I know that you guys didn’t know, but just having you there, it really helped me through it.


That earnestness carries over to Ders’ and Adam’s confessions, too, although their revelations let some of the guys customary absurdity seep in. Ders’ confession that he once saw his mother cheating with their gardener is trailed by his comic horror that he may not be 100 per cent Norwegian, and Adam’s perhaps not surprising revelation that he wasn’t, in fact, the most popular kid in high school and got beaten up a lot is followed by some signature DeMamp ego-boosting:

I think that’s why I’m so addicted to having these gigantic muscles and being this freaking mountain of beef you see before you today.

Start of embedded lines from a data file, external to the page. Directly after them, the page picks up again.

[r²SCAN] ferroelectric orthorhombic hafnium(IV) oxide, H in an interstitial position (H_{i}), charge +1, C1 symmetry, local vibrational mode: the 2nd highest of 3, a bend or wag of H across its bond to O: share of the mode's kinetic energy (on the defect's H) = 0.92, share of the mode's kinetic energy (on an O 0.97 Å from the defect's H) = 0.05
[scalar-relativistic MP2] isolated system of one neutral beryllium atom and one neutral iridium atom, lowest-energy state found, with respect to the isolated atoms (remark: not checked against measurements; lacks spin-orbit coupling, which matters here): interaction energy (1.3 Å apart) = 5.694 eV, interaction energy (1.4 Å apart) = 1.844 eV, interaction energy (1.5 Å apart) = -0.555 eV
[scalar-relativistic LDA] isolated system of one neutral sulfur atom and one neutral indium atom, lowest-energy state found, with respect to the isolated atoms (remark: not checked against measurements): interaction energy (0.25 Å apart) = 8308.7 eV, interaction energy (0.3 Å apart) = 5538.8 eV, interaction energy (0.35 Å apart) = 3820.4 eV, interaction energy (0.4 Å apart) = 2675.1 eV, interaction energy (0.5 Å apart) = 1425.7 eV, interaction energy (0.6 Å apart) = 834.9 eV
[RPBE//r2SCAN+rVV10] H-terminated Si(110) except at the reaction site, reaction SiH3Cl(g) → SiH3* + Cl* (dissociative adsorption) at two bonded surface atoms (bare Si and bare Si), cell cross-section 1.25 nm² parallel to the surface (remark: r2SCAN+rVV10 missed its lab check on barriers): activation barrier (from the adsorbed state) = 0.16 eV, transition-state energy (relative to the separated reactants) = 0.37 eV, reverse barrier = 1.89 eV, overall barrier (largest rise from any state to a later one) = 0.37 eV
[ωB97M(2)//PBE0-D3(BJ)] the gas-phase reaction GaF3 + H2O → GaF2(OH) + HF (remark: not checked against measurements; the saddle lies below the separated products; the reactants first form a complex; the barrier from the reactants' complex may be much higher): activation enthalpy at 298 K (one step, from separated reactants) = -31.2 kJ/mol
[GGA-PBEsol] CsCl-type ruthenium monoaluminide, Zn at the Ru position (ZnRu) (remark: not checked against measurements): isotropic principal value of the elastic dipole (positive if it expands the crystal) = 2.3 eV
[RPBE] P replacing Ru at the coincidence heterointerface of RuAl(110) and the Ta-terminated (0001) face of WC-prototype TaN, one impurity atom per 1.51 nm², near-coincidence match of 6:10 surface cells, in-plane rotation 24.7°, misfit accommodated by straining TaN 1.6% and -0.5% (remark: not checked against measurements; an idealized interface, with no sites tried inside the TaN; a lower, rearranged form isn't counted): segregation energy from a substitutional site in bulk RuAl (negative if bound) (most stable site) = -1.02 eV
[r2SCAN on HSE06 geometries] α-quartz silicon(IV) oxide, H in an interstitial position adjacent to P at the Si position (H_{i}–P_{Si}), charge -1, spin 1/2, about C1 symmetry, nucleus: Si with 4 O at 1.59 to 1.63 Å, 2.96 Å from the atom with the most spin (remark: this charge is never the stable one; the isotropic part lacks core polarization): isotropic ²⁹Si hyperfine coupling a = 6.33 MHz, axial ²⁹Si hyperfine coupling b (A∥ = a + 2b) = -0.51 MHz
[r2SCAN-D4/SMD//B3LYP-D4] aqueous cleavage of the Hf-O bond of Hf(OH)3-OTi(OH)3 (a cluster model of doped or mixed HfO2) by HF2⁻, 3 added explicit waters, c(etchant) = 1 mol/L, via initial addition of the new group to the metal (remark: this method missed its lab check; the change with temperature is unreliable; another path, with a much lower barrier, may be taken instead; the metal has fewer neighbors than in many solids, so may react far more easily than its film; the metal may hold too few waters; ωB97M-V's barriers on metals are below measured ones; forms with a further bridge, which can be much lower, were left out): log10 of the Eyring rate per bond in s⁻¹ (80 °C, 1 mol/L of etchant) = 3.4
[r2SCAN+rVV10] clean Ge(001)-(2×1) surface, ε_xx = ε_yy = −3.0%, reaction SiH2Cl2(g) → SiH2Cl* + Cl* (dissociative adsorption; the two halves go to facing atoms of two dimer rows) at whichever two nearby dimer atoms give the lowest path (bare Ge and bare Ge), cell cross-section 2.41 nm² parallel to the surface (remark: this method missed its lab check on barriers; no saddle was found; the barrier from the intact adsorbed state is unknown): activation barrier (from the start of the path) = 0.00 eV
[r²SCAN] amorphous InGaZnO4 of low density (4.75 g/cm³), O atom (bonded to 1 In, 1 Ga and 1 Zn; 2.72 Å from the defect) at an O vacancy (charge +2; the missing O was bonded to 1 In and 2 Ga; nearest metals In at 2.5 Å, Ga at 2.6 Å, Ga at 2.8 Å, Zn at 3.3 Å and Zn at 3.3 Å) (remark: such values missed their lab check; a learned potential made the glass): quadrupole coupling C_Q of ¹⁷O = 5.41 MHz, field-gradient asymmetry η = 0.19
[r2SCAN+rVV10] coherent epitaxial Rh film on Fe(100), 3 ML (remark: the program warned about an electronic state): work function = 4.75 eV, shortest distance from the first layer to substrate Fe = 2.52 Å, Bader charge per atom of the first layer = -0.38 e, magnitude of the top layer's Hirshfeld spin moment per atom = 1.16 μB, top layer's d-band centre relative to the Fermi level = -1.71 eV
[LC-ωPBE-D3(BJ)/SMD//B3LYP-D4 with no outer waters] [Zr(OH)2(H2O)6]²⁺ + C6H8O7 = [Zr(C6H6O7)(H2O)5]²⁺ + 3 H2O (aqueous), ligand, in any protonation state: citrate (remark: not checked against measurements, and ωB97M-V/SMD's mean absolute error on binding constants is 8.1 log units): log10 of the equilibrium constant at 25 °C = 13.2
[PBE0-D3(BJ)//ωB97X-D3(BJ)] electron-impact fragmentation of HNO gas into the cation NH⁺ and the atomic anion O⁻ (remark: not checked against measurements; a ground state's spin is unsure): thermochemical threshold energy at 0 K = 17.25 eV
[transition-state theory on RPBE with r2SCAN+rVV10's prefactor] adsorbed Rh monomer on clean NiSi(010) (Miller indices referred to the Pnma cell with shortest edge b) (remark: the same calculation in r2SCAN+rVV10 missed its lab check on barriers; the thin slab distorts; the surface is metastable, as it has a lower form): rate per path of hopping in the second easiest direction (25 °C) = 5.5e-32 s⁻¹, rate per path of hopping in the second easiest direction (100 °C) = 4e-23 s⁻¹, rate per path of hopping in the second easiest direction (250 °C) = 5.2e-13 s⁻¹, rate per path of hopping in the second easiest direction (400 °C) = 2.1e-07 s⁻¹
[r2SCAN + T-matrix and Boltzmann transport] AlN (aluminium nitride), O in an interstitial position (O_{i}), 1 × 10²⁰ cm⁻³ defects in the +1 charge state, 1 unpaired electron each, excluding scattering by free carriers (remark: this method missed its lab check on dopants that give free carriers; the defect's scattering is probably a little low; leaves out scattering by the defect's spin or reorientation): lattice thermal conductivity at 300 K (perpendicular to c) = 190 W/(m K), lattice thermal conductivity at 300 K (along c) = 175 W/(m K)
[optB88-vdW//r2SCAN+rVV10] β-Si3N4(0001) with 6.0 OH/nm² and 6.0 NH/nm², reaction O-H* + Hf(MeCp)2Me2 → O-Hf(MeCp)Me2* + MeCpH (Hf(MeCp)2Me2 = dimethylbis(methylcyclopentadienyl)hafnium), cell footprint 1.50 nm² (remark: r2SCAN+rVV10 missed its lab check on barriers; a lower path may exist; the slab has a lower form): activation barrier (from the adsorbed state) = 1.55 eV, transition-state energy (relative to the separated reactants) = 0.63 eV
[GGA-PBEsol] tetragonal (P42/nmc) Hf0.5Zr0.5O2 with Sc on 12.5% of the cation sites and Nb on 12.5% of the cation sites, stress-free, one quasi-random Hf12Zr12Sc4Nb4O64 cell (remark: not checked against measurements): mean optical permittivity = 5.51
[r²SCAN] Si at the Σ7 (321)[-111] symmetric tilt grain boundary in bcc Mo, one solute atom per 0.93 nm² (remark: this method missed its lab check): segregation energy from a substitutional site in bulk Mo (negative if bound) (most stable site) = -1.01 eV
[rev-vdW-DF2] Si(CH3)(CHCH2)(ads) on Al-terminated CuAl2(001), θ phase: shortest bond from adsorbate C to surface Al = 2.00 Å, shortest bond from adsorbate Si to surface Al = 2.46 Å, C-C bond length within the adsorbate = 1.54 Å, longest C-Si bond length within the adsorbate = 1.90 Å
[GGA-PBEsol] single S atom adsorbed on Cu(111) (remark: not checked against measurements): adsorption energy from the free atom (negative if bound) = -4.782 eV
[rev-vdW-DF2] dissociation of adsorbed Si2H6 into SiH3SiH2* and H* on Si-terminated NbSi2(10-12) (remark: it probably has a faster way to split): Si-H distance in the transition state (breaking bond) = 1.92 Å, magnitude of the transition state's imaginary frequency (rigid slab) = 317 cm-1, net Bader charge on the adsorbate in the transition state = -0.55 e, zero-point correction to the forward barrier = -0.04 eV
[r2SCAN + SOC] L21 ScAu2In, r2SCAN lattice parameters and atomic positions: product ρλ of resistivity and mean free path (constant mean free path) = 11.6 ×10⁻¹⁶ Ω m²
[r2SCAN ΔSCF] amorphous In-Ga-Zn oxide (In:Ga:Zn = 1:4:1), O atom (neighbours Ga at 1.86 Å (which has 4 O), Ga at 1.92 Å (5 O), In at 2.09 Å (5 O)), defect-free, quenched sample 2 (remark: not checked against measurements; a learned potential made the glass): core-level O 1s binding-energy shift (relative to its element's mean in the defect-free film) = 0.29 eV
[RPBE//rev-vdW-DF2] the reaction SiH3Cl* → SiH3* + Cl* on Si/Ti-terminated C54-TiSi2(131) (axes a < b < c) (remark: not checked against measurements): reaction energy (each species adsorbed separately) = -1.19 eV
[GGA-PBEsol] isolated Co adatom on Ru(0001) with 25% Sn in the top layer (remark: the same calculation in r2SCAN+rVV10 missed its lab check on metal adatoms; the added element's arrangement is assumed): adsorption energy from the free atom (negative if bound) = -4.451 eV
[B3LYP-D4/C-PCM with no outer waters] [WOF5]− in water, S = 0 state in an octahedral environment: shortest bond length from W to F = 1.898 Å, longest bond length from W to F = 1.995 Å, bond length from W to oxo = 1.717 Å
[ωB97M-V//PBE0-D3(BJ)] the gas-phase reaction Li(mmp) → Li + mmp, mmp: 1-methoxy-2-methyl-2-propoxo (remark: not checked against measurements): bond dissociation enthalpy at 298 K = 419.2 kJ/mol, Gibbs energy of reaction at 298 K and 1 bar = 381 kJ/mol, Gibbs energy of reaction at 500 K and 1 bar = 354 kJ/mol, Gibbs energy of reaction at 700 K and 1 bar = 328 kJ/mol
[HSE] BN in F-43m, interstitial H, charge 0, spin 1/2, about C3v symmetry, nucleus: N with 4 B at 1.55 to 1.56 Å, 3.66 Å from the atom with the most spin, mean of 3 alike: net p spin on the atom (in its PAW sphere) = 0.005 electrons
[DD-PBE0 on HSE06 geometries] alpha-aluminum(III) oxide in #167, Al monovacancy (VAl), charge +2, spin 3/2, about C1 symmetry, nucleus: O with 4 Al at 1.88 to 2.04 Å, 5.12 Å from the atom with the most spin (remark: a lower, rearranged state exists; the state is in doubt; the sign means little, as η is near 1): quadrupole coupling eQVzz/h of ¹⁷O = -1.02 MHz
[HSE] Na2Li5Sn4 in #166, r2SCAN lattice parameters and atomic positions: mean Fermi velocity = 6.99 ×10⁵ m/s
[rev-vdW-DF2] OH overlayer on Ir(111), 1.03 nm² of surface per periodic cell (remark: lies above a mixture of thinner and denser layers in rev-vdW-DF2): mean formation energy per adsorbate (5.8 per nm², against H2O(g) and H2(g)) = -0.04 eV, mean formation energy per adsorbate (7.8 per nm², against H2O(g) and H2(g)) = -0.01 eV, mean formation energy per adsorbate (11.6 per nm², against H2O(g) and H2(g)) = -0.04 eV, mean formation energy per adsorbate (13.6 per nm², against H2O(g) and H2(g)) = -0.05 eV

But still, the music keeps playing, and Adam, Ders, and Adam’s reconciliation is remarkably—dare I say it—mature. They don’t make a solemn blood pact to deny that their little sex party ever happened, they don’t let their experience curdle into gay-bashing. Instead, they decide to move forward, acknowledging that their drunken indiscretion isn’t going to get in the way of their friendship. (Blake again: “But I just know I need you guys in my life for the rest of my life because you’re, like, my rock, man.”) No, as the guys say to their neighbors when they bring over an apology cake (which, granted, has a pastry penis on it), “We’re not gonna do it again, but it really did bring us closer together as friends.”

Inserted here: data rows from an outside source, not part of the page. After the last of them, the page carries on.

{"compound": "In₂Al₅P₃As₄", "space_group": "R3m", "system": "Te replacing P (Te_{P}) (next to 4 Al), 1 in 9", "method": "GGA-PBEsol", "remark": "doubtful: it relaxed to a cell whose proportions differ from the given one's by over 8%", "substitution energy [eV]": 1.22}
{"compound": "ScHf₃Al₈", "space_group": "Cm", "system": "Tl replacing Al (Tl_{Al}) (site 2 of 4), 1 in 24", "method": "r2SCAN+SOC", "remark": "doubtful: it includes the strain energy of another functional's geometry", "substitution energy [eV]": 1.72}
{"compound": "LaPdGa", "space_group": "P31m", "system": "Zn replacing Ga (Zn_{Ga}), 1 in 9", "method": "GGA-PBEsol", "substitution energy [eV]": 0.56}
{"compound": "Zn₂STe", "space_group": "Cm", "system": "Se replacing Te (Se_{Te}) (site 2 of 3), 1 in 9", "method": "SG4", "remark": "doubtful: it includes the strain energy of another functional's geometry", "substitution energy [eV]": -0.77}
{"compound": "MgCd2ZnTe4", "space_group": "P1", "system": "Ag substituting for Mg, 1 in 4", "method": "r2SCAN+SOC", "remark": "doubtful: it includes the strain energy of another functional's geometry", "substitution energy [eV]": 2.38}
{"compound": "Ba₅Sr₄Ca₄", "space_group": "P1̄", "system": "Y replacing Sr (Y_{Sr}), 1 in 8", "method": "BEEF-vdW", "substitution energy [eV]": 0.73}
{"compound": "MgPt₂Ga", "space_group": "I4/mmm", "system": "Li replacing Mg (Li_{Mg}), 1 in 8", "method": "HSE", "substitution energy [eV]": -0.07}
{"compound": "Hf₂WAl₃", "space_group": "R3̄m", "system": "Si replacing Al (Si_{Al}), 1 in 12", "method": "PET-MAD-S 1.6 (machine-learned potential)", "substitution energy [eV]": -0.34}
{"compound": "ZrSiC2", "space_group": "P3m1", "system": "Nb substituting for Zr, 1 in 9", "method": "GGA-PBEsol", "remark": "doubtful", "substitution energy [eV]": 0.57}
{"compound": "2H-SnS2", "space_group": "P-3m1", "system": "Ta substituting for Sn, 1 in 9", "method": "HSE06+D3(BJ)", "remark": "doubtful: it includes the strain energy of another functional's geometry", "substitution energy [eV]": -0.81}
{"compound": "Y2RuAgC", "space_group": "P4/mmm", "system": "Cd substituting for Ag, 1 in 6", "method": "r2SCAN+SOC", "remark": "doubtful: it includes the strain energy of another functional's geometry", "substitution energy [eV]": -0.24}
{"compound": "D022 titanium trialuminide", "system": "Au replacing Ti (Au_{Ti}), 1 in 9", "method": "MACE-MPA-0 (machine-learned potential)", "substitution energy [eV]": 1.62}
{"compound": "Ca3N2", "space_group": "R-3c", "system": "Zn substituting for Ca, 1 in 18", "method": "r²SCAN", "substitution energy [eV]": 1.46}
{"compound": "Sr₂RuPt₃Ge₄", "space_group": "P4̄m2", "system": "Au replacing Pt (Au_{Pt}) (4-fold site), 1 in 9", "method": "GGA-PBEsol", "remark": "doubtful: it relaxed to a cell whose proportions differ from the given one's by over 8%", "substitution energy [eV]": 1.08}
{"compound": "YAl₃C₃", "space_group": "P6₃/mmc", "system": "Cd replacing Al (Cd_{Al}) (3-fold site), 1 in 24", "method": "r²SCAN", "remark": "doubtful", "substitution energy [eV]": 4.33}
{"compound": "Sc3Te4", "space_group": "Cmmm", "system": "Cl substituting for Te (5-fold site), 1 in 16", "method": "LDA", "remark": "doubtful: it includes the strain energy of another functional's geometry", "substitution energy [eV]": -0.44}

Even the big reveal—that the guys didn’t actually fuck each other, but were set up by Scott and Joey for being such enormous dicks at the party—doesn’t play like a copout. The guys are relieved, yes, but it doesn’t erase everything they’ve said to each other. Scott and Joey don’t come off any worse than the guys do—granted, they used a toothbrush to stick that rubber up Ders’ butt, but the guys were being colossally rude and awful. So when the guys—pointedly not invited to Scott and Joey’s place in Palm Springs—reprise their obnoxiously catchy “How are we not invited?” song as they strut, in unison, back home, it’s like Workaholics has found its comic soul.

Stray observations:

  • Blake and Adam, asked what Ders’ biggest regret is, both blurt out “swimming!” in unison.
  • “Gay dudes are like hot chicks—they only like to party with each other.”
  • O’Connell’s unexpected return after leaving to tweet about the guys’ confession is pretty great: “Guys, bad news. That tweet is gonna be too many characters. So I’m just gonna throw it in drafts and circle back to it later.”
  • Blake, after finding out his injuries were the result of him choking Scott and Joey’s bodybuilder friend: “Rog? I thought we were friends.”